A novel one-step strategy toward ZnMn2O4/N-doped graphene nanosheets with robust chemical interaction for superior lithium storage.

Ingenious hybrid electrode design, especially realized with a facile strategy, is appealing yet challenging for electrochemical energy storage devices. Here, we report the synthesis of a novel ZnMn2O4/N-doped graphene (ZMO/NG) nanohybrid with sandwiched structure via a facile one-step approach, in which ultrafine ZMO nanoparticles with diameters of 10-12 nm are well dispersed on both surfaces of N-doped graphene (NG) nanosheets. Note that one-step synthetic strategies are rarely reported for ZMO-based nanostructures. Systematical control experiments reveal that the formation of well-dispersed ZMO nanoparticles is not solely ascribed to the restriction effect of the functional groups on graphene oxide (GO), but also to the presence of ammonia.
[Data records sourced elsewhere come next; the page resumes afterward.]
First-principles data

RbSrMnCl5 (space group C2/c) by r2SCAN+U+rVV10 => mean atoms-in-molecules (AIM) basin volume for Rb 29.5 Å^3, mean atoms-in-molecules (AIM) basin volume for Sr 18.8 Å^3, mean atoms-in-molecules (AIM) basin volume for Mn 14.4 Å^3, mean atoms-in-molecules (AIM) basin volume for Cl 37.7 Å^3
Mg2Pd3Si (space group Cmmm) by r2SCAN => mean atoms-in-molecules (AIM) basin volume for Mg 5.5 Å^3, mean atoms-in-molecules (AIM) basin volume for Pd 22.2 Å^3, mean atoms-in-molecules (AIM) basin volume for Si 12.6 Å^3
RaSr3Br8 (space group I4/mmm) by r2SCAN+rVV10 => mean atoms-in-molecules (AIM) basin volume for Ra 30.6 Å^3, mean atoms-in-molecules (AIM) basin volume for Sr 20.0 Å^3, mean atoms-in-molecules (AIM) basin volume for Br 39.2 Å^3
LaInSn2Cl8 (space group P-1) by r2SCAN+rVV10 => mean atoms-in-molecules (AIM) basin volume for La 21.2 Å^3, mean atoms-in-molecules (AIM) basin volume for In 31.6 Å^3, mean atoms-in-molecules (AIM) basin volume for Sn 25.6 Å^3, mean atoms-in-molecules (AIM) basin volume for Cl 32.8 Å^3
First-principles data

compound & symmetry & system & theory & result \\
\hline
Ag3Ni2In & P-6m2, hexagonal & - & DFT-r2SCAN & volume 15.8 Å³ per atom \\
SiGe & Cc & -2% biaxial strain in the (010) plane & GFN1-xTB (tight binding) & energy relative to the unstrained cell 8.812 meV/atom; mean in-plane stress, positive in tension -3.041 GPa \\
(111̄) monoclinic Mg₂Si₂AsP₃ surface (C2, no. 5) | r²SCAN | surface energy γ: 0.9 J/m2
double perovskite Ca₂AlNbO₆ | r²SCAN | magnetic moment per atom: 0.0 μB per atom
monoclinic BaAl₄O₇ (C2/c, no. 15) | r²SCAN | enthalpy of formation: -3.3 eV atom⁻¹
Ba4Nb2O9 (P63/m), (10-13) surface | r²SCAN | surface energy γ: 0.8 J/m2
orthorhombic BiInS₃ (Pnma, no. 62), temperature: 600, bands: hse06, carriers: holes, doping: 19 | strained cells' stresses (r²SCAN+rVV10) | longitudinal elastic constant supplied to AMSET: 71 GPa
AgIn3As2Se2 (P-4m2), (001) surface | r²SCAN | surface energy γ: 0.2 J/m2
kesterite Cu₂BeSnS₄ | HSE06 | theoretical band-gap energy: 1.8 eV
B3 BeS | Boltzmann equation in r²SCAN | off-diagonal share of the lattice thermal conductivity at 300 K from r2SCAN Boltzmann transport: 0.50 % | κ_ph anisotropy ratio (max/min, 300 K, r2SCAN-BTE): 1.00 | smallest eigenvalue of the κ_L tensor at 300 K (r2SCAN-BTE): 149.96 W/(m K) | average phonon broadening relative to mode frequency at 300 K from the BTE with the r2SCAN functional: 0.31 % | r2SCAN direction-averaged lattice thermal conductivity κ_L at 300 K: 150.0 W/(m K)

Benefitting from the synergistic effects and robust chemical interaction between ZMO nanoparticles and N-doped graphene nanosheets, the ZMO/NG hybrids deliver a reversible capacity up to 747 mAh g(-1) after 200 cycles at a current density of 500 mA g(-1). Even at a high current density of 3200 mA g(-1), an unrivaled capacity of 500 mAh g(-1) can still be retained, corroborating the good rate capability.